Exercise objective = List every push instruction, with its operand, that appears in the post about templates and inline assembly, in order of appearance.

Text section =

I'm working on small project and trying to get some hardcoded values to inline assembly. For doing that I'm using templates. I have created a code snip to show what I'm seeing

      #include <iostream>

      template <size_t T>
      struct MyClass
      {
          size_t myValue = T;

          void doSomething()
          {
              size_t value = T;
              __asm
              {
                  mov eax, [T]
                  mov [value], eax
              }
              std::cout << value << std::endl;
          }
      };

   int main()
   {
       auto o = new MyClass<999>();

       o->doSomething();
       return 0;
   }

It turns out that for the assembly code it is trying to use the data segment instead "pasting the number there directly"

        ; 25   : {

            push    ebp
            mov ebp, esp
            push    ecx

        ; 26   :     auto o = new MyClass<999>();

            push    4
            call    ??2@YAPAXI@Z                ; operator new
            add esp, 4

        ; 14   :         size_t value = T;

            mov DWORD PTR _value$2[ebp], 999        ; 000003e7H

        ; 26   :     auto o = new MyClass<999>();

            mov DWORD PTR [eax], 0
            mov DWORD PTR [eax], 999            ; 000003e7H

        ; 15   :         __asm
        ; 16   :         {
        ; 17   :             mov eax, [T]

            mov eax, DWORD PTR ds:0

        ; 18   :             mov [value], eax

            mov DWORD PTR _value$2[ebp], eax

        ; 19   :         }
        ; 20   :         std::cout << value << std::endl;

I'm using Visual Studio 2015. Is there any other way to achieve this.

Thanks in advance

Tritron.

Dataset extract =
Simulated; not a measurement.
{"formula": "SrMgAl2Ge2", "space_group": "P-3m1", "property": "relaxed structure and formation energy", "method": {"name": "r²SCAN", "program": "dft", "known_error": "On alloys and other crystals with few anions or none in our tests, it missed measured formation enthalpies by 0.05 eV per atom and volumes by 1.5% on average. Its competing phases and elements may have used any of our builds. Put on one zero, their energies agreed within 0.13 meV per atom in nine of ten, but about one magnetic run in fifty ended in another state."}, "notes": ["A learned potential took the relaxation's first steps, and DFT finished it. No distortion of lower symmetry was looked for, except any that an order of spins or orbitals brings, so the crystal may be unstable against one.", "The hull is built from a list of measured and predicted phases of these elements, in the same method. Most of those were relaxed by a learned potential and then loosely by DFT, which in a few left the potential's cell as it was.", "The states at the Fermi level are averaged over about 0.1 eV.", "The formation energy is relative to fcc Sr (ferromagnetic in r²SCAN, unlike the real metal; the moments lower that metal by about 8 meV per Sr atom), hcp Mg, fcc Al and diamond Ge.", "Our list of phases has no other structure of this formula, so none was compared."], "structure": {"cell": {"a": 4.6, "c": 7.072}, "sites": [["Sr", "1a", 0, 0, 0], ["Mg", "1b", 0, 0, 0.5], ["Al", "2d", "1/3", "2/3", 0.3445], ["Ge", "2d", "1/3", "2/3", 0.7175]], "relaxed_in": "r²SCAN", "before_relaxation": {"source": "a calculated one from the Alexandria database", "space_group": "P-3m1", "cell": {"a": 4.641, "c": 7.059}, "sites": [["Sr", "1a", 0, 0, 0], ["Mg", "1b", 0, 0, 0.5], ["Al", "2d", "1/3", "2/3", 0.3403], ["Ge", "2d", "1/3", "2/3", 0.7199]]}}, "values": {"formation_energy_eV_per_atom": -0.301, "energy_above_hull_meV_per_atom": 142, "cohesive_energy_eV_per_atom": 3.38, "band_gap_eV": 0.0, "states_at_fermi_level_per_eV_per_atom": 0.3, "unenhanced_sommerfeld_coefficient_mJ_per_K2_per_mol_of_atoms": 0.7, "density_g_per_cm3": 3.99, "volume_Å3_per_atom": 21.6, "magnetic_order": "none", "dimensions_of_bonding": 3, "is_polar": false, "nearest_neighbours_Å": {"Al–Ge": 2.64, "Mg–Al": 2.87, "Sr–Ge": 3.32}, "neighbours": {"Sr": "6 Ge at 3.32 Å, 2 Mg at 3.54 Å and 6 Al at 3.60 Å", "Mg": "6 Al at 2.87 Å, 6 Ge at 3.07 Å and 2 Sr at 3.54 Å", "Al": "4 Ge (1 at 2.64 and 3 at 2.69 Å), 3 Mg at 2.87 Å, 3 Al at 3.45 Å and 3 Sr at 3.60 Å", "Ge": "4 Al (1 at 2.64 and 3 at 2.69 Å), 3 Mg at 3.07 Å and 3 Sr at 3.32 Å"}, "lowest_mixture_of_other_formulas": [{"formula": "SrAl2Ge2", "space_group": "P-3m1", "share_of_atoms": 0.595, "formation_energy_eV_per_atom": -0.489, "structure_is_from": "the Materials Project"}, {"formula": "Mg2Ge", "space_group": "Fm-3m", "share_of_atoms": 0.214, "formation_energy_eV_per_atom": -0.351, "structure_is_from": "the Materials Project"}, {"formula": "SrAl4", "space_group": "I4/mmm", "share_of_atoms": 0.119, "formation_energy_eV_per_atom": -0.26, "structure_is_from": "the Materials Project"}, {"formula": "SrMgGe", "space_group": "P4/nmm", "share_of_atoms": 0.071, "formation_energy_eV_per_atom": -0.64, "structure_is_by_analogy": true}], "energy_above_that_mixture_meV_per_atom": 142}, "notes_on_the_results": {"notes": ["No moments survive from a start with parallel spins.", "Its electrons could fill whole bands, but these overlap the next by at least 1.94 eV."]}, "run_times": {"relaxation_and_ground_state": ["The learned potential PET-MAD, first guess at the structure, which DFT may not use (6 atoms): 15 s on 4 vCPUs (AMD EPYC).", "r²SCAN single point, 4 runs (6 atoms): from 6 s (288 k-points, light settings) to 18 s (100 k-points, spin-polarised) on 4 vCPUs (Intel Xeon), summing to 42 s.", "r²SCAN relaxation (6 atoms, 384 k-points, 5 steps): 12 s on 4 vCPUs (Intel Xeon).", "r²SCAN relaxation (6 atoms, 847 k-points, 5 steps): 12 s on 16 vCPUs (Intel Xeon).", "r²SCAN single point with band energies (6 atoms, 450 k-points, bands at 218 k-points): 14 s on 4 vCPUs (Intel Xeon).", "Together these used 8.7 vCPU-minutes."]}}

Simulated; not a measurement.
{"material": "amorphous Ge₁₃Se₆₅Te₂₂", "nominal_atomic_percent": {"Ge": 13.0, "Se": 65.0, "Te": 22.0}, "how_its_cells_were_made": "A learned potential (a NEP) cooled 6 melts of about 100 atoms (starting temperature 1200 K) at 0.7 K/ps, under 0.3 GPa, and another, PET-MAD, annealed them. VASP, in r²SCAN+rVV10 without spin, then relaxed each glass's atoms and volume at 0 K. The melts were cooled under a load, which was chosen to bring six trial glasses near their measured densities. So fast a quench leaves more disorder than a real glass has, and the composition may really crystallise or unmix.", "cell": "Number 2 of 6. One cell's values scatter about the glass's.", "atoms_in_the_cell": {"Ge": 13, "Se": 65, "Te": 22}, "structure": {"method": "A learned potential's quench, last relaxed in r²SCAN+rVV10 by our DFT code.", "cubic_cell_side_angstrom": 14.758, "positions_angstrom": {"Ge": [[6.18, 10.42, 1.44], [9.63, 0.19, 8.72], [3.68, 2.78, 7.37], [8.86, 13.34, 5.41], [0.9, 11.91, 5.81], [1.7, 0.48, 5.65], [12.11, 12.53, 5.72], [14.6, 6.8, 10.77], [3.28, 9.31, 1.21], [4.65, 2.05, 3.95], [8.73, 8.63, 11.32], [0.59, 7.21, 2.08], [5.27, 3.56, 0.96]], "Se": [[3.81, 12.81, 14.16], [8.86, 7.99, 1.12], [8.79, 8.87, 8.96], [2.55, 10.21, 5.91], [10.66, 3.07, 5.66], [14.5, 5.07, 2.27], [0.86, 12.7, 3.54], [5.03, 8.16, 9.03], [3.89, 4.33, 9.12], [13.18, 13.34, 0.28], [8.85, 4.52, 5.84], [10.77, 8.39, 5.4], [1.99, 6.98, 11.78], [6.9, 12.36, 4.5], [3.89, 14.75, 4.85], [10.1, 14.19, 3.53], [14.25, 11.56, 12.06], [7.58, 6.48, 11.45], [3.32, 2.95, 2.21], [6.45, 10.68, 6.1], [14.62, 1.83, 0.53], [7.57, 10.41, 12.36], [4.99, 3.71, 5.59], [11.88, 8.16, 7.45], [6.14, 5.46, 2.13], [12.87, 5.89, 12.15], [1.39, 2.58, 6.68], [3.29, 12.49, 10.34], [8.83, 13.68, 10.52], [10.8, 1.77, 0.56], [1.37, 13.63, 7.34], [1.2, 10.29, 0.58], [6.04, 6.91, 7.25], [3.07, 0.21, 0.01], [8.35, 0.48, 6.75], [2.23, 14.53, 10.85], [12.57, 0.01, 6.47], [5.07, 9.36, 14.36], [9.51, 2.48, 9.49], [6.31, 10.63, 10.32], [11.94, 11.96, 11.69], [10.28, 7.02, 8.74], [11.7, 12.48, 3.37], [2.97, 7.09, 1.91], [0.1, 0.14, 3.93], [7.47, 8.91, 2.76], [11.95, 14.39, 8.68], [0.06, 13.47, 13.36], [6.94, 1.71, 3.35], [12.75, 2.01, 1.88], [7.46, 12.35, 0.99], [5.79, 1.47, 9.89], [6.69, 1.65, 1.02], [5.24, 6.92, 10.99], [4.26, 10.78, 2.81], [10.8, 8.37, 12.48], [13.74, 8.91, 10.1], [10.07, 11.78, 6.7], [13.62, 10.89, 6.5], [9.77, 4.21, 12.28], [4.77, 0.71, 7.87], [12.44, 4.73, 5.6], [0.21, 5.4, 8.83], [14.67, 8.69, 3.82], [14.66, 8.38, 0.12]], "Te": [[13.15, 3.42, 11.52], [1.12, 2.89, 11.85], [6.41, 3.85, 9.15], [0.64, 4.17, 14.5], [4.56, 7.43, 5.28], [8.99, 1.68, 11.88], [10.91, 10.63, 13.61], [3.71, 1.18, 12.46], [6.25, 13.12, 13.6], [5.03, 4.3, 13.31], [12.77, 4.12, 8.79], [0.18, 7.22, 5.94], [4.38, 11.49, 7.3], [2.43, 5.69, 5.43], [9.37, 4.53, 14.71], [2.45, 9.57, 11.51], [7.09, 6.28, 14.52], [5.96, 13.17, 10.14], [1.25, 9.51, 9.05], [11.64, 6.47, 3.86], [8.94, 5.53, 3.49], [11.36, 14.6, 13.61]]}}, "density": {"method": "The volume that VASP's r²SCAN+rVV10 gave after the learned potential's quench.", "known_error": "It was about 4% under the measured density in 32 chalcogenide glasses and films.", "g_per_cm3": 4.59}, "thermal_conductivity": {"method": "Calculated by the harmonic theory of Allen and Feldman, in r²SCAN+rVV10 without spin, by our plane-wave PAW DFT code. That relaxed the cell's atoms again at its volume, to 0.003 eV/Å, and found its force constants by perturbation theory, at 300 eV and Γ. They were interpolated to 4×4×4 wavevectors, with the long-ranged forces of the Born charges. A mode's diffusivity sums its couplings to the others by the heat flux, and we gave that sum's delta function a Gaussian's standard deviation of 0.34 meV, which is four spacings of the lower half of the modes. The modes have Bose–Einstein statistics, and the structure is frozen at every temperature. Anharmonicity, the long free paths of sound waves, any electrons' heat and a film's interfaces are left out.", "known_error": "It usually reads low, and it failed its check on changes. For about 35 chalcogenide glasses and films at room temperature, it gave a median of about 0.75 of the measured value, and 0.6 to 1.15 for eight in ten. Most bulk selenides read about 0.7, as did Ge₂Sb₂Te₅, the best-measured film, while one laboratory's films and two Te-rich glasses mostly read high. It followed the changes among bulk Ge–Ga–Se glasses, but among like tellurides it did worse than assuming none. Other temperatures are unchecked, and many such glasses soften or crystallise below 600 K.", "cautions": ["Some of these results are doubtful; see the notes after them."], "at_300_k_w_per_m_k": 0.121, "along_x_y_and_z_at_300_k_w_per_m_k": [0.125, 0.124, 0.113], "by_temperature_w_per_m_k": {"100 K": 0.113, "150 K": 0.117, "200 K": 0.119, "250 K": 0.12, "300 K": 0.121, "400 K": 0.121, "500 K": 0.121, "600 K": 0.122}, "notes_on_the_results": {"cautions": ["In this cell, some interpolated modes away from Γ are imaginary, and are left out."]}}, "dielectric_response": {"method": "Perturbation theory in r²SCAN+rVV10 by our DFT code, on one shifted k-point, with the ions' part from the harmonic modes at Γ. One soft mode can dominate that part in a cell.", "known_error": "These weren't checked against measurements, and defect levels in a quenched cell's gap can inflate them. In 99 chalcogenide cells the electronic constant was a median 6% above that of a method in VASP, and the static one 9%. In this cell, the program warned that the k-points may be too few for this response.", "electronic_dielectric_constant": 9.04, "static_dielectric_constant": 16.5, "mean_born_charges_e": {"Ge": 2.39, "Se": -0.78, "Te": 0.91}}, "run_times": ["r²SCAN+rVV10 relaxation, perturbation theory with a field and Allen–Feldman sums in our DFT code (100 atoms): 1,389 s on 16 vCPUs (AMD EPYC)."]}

...

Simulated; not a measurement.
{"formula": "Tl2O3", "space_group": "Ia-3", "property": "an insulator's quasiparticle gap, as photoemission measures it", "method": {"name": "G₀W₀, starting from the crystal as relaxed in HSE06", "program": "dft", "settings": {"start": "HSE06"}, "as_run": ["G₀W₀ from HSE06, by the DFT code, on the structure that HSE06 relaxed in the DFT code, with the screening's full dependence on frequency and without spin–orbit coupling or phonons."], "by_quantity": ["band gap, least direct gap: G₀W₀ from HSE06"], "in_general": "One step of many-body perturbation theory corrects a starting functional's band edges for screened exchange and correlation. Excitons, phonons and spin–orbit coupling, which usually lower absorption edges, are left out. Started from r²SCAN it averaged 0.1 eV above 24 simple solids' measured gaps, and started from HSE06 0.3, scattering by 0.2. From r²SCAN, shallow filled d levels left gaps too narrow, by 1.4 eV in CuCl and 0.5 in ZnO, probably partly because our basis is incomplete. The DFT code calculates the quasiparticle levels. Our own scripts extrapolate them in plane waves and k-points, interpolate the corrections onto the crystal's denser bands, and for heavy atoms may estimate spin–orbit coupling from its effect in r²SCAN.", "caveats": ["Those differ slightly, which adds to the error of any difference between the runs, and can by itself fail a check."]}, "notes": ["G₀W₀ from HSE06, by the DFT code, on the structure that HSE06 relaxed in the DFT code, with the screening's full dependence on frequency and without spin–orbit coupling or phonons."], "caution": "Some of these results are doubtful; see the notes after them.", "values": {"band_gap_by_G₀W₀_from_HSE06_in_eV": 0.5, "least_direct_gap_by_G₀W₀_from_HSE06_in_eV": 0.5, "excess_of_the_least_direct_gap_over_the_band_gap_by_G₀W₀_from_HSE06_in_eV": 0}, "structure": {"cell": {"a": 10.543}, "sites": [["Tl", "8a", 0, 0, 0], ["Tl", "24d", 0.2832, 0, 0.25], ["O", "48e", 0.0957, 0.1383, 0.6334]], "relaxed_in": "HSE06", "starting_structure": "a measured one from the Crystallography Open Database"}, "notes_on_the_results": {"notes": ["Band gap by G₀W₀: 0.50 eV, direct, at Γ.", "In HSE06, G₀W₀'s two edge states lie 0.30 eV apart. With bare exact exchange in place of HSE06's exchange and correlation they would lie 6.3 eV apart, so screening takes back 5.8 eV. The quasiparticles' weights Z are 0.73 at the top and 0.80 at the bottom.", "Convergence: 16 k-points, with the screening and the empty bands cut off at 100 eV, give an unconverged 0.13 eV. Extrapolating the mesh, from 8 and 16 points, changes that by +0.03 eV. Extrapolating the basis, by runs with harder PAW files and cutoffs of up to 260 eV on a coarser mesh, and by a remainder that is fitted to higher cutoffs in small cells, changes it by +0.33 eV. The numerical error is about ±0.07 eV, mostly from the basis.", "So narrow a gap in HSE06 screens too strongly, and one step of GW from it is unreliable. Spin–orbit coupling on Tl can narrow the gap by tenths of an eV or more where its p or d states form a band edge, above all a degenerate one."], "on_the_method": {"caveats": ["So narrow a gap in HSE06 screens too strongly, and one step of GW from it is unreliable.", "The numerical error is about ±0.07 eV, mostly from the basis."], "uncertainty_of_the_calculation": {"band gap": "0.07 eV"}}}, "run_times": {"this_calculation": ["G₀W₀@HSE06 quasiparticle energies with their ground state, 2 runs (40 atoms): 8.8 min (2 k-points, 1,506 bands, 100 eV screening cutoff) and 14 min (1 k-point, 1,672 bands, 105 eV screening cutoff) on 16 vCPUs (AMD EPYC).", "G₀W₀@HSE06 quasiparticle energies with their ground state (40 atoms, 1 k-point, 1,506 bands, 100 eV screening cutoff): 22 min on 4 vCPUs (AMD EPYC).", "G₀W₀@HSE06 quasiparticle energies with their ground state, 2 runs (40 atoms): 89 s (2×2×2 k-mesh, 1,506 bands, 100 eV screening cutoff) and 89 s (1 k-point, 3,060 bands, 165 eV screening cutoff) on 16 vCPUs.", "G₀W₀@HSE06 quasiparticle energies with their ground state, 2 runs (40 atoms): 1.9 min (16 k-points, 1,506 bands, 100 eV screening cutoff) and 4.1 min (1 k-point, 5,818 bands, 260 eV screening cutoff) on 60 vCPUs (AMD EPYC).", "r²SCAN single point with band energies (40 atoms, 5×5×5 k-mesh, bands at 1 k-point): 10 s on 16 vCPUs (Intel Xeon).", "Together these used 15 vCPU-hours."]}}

--

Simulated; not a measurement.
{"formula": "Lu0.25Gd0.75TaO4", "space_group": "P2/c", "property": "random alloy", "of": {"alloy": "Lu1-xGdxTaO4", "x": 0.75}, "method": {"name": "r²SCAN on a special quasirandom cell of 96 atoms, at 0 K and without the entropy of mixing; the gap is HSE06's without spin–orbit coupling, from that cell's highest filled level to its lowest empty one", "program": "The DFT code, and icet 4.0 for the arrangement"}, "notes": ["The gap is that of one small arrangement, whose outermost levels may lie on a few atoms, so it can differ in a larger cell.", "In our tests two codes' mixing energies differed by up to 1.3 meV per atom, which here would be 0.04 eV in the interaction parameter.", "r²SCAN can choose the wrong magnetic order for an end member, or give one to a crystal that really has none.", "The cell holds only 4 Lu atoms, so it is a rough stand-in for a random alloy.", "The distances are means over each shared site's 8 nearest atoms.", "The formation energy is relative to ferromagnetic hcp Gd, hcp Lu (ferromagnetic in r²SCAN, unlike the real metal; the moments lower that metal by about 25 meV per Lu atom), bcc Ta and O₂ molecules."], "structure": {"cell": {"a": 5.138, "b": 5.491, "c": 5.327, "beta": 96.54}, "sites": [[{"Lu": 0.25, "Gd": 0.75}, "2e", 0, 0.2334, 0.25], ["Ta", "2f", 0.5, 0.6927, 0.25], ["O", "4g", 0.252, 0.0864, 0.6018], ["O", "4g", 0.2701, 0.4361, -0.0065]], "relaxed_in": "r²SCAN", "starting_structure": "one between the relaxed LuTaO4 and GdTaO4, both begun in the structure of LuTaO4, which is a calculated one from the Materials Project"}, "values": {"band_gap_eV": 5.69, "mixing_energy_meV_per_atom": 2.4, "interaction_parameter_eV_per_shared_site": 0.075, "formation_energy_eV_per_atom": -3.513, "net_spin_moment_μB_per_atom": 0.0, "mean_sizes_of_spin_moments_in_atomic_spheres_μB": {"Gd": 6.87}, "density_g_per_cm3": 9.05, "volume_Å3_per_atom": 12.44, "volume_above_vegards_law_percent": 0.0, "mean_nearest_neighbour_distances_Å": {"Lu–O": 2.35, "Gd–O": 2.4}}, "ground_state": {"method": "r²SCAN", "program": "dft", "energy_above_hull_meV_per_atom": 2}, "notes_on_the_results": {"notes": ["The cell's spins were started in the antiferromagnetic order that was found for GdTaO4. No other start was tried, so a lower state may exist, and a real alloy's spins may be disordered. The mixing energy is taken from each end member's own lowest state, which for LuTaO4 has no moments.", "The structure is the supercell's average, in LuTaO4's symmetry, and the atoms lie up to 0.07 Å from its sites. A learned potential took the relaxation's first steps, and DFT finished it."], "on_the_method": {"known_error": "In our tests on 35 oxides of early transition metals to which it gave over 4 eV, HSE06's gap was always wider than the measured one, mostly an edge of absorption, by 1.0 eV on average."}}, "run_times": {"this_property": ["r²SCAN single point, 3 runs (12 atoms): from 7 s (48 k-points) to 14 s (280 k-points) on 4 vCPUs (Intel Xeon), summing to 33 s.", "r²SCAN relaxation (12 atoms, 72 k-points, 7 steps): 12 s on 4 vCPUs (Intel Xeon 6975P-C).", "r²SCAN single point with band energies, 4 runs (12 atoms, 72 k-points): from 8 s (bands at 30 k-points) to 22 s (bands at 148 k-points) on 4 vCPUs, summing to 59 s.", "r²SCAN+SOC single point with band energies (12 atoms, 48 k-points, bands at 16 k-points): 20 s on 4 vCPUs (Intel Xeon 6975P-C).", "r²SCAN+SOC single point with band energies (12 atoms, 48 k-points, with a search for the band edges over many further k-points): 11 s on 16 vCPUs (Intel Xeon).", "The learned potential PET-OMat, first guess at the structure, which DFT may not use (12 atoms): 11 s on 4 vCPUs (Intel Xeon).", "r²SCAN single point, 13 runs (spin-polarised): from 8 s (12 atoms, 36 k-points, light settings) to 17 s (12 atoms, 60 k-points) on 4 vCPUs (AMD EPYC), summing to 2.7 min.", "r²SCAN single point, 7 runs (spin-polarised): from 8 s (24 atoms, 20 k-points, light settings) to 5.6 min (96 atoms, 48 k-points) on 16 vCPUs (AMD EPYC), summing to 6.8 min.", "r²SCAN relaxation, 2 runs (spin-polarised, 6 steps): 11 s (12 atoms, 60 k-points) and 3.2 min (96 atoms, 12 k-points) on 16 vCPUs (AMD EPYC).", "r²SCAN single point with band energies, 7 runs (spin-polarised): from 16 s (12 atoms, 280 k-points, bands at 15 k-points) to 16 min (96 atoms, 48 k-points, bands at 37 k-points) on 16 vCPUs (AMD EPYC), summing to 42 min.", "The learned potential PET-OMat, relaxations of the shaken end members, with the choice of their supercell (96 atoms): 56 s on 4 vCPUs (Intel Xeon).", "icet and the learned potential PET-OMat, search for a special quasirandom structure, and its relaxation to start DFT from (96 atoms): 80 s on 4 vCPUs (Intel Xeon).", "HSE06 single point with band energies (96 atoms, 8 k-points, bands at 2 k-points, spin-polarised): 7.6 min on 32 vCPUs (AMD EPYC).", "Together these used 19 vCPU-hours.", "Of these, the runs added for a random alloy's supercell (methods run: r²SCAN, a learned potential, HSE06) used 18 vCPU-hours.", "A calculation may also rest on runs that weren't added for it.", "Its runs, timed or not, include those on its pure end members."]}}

Answer section =
- push ebp
- push ecx
- push 4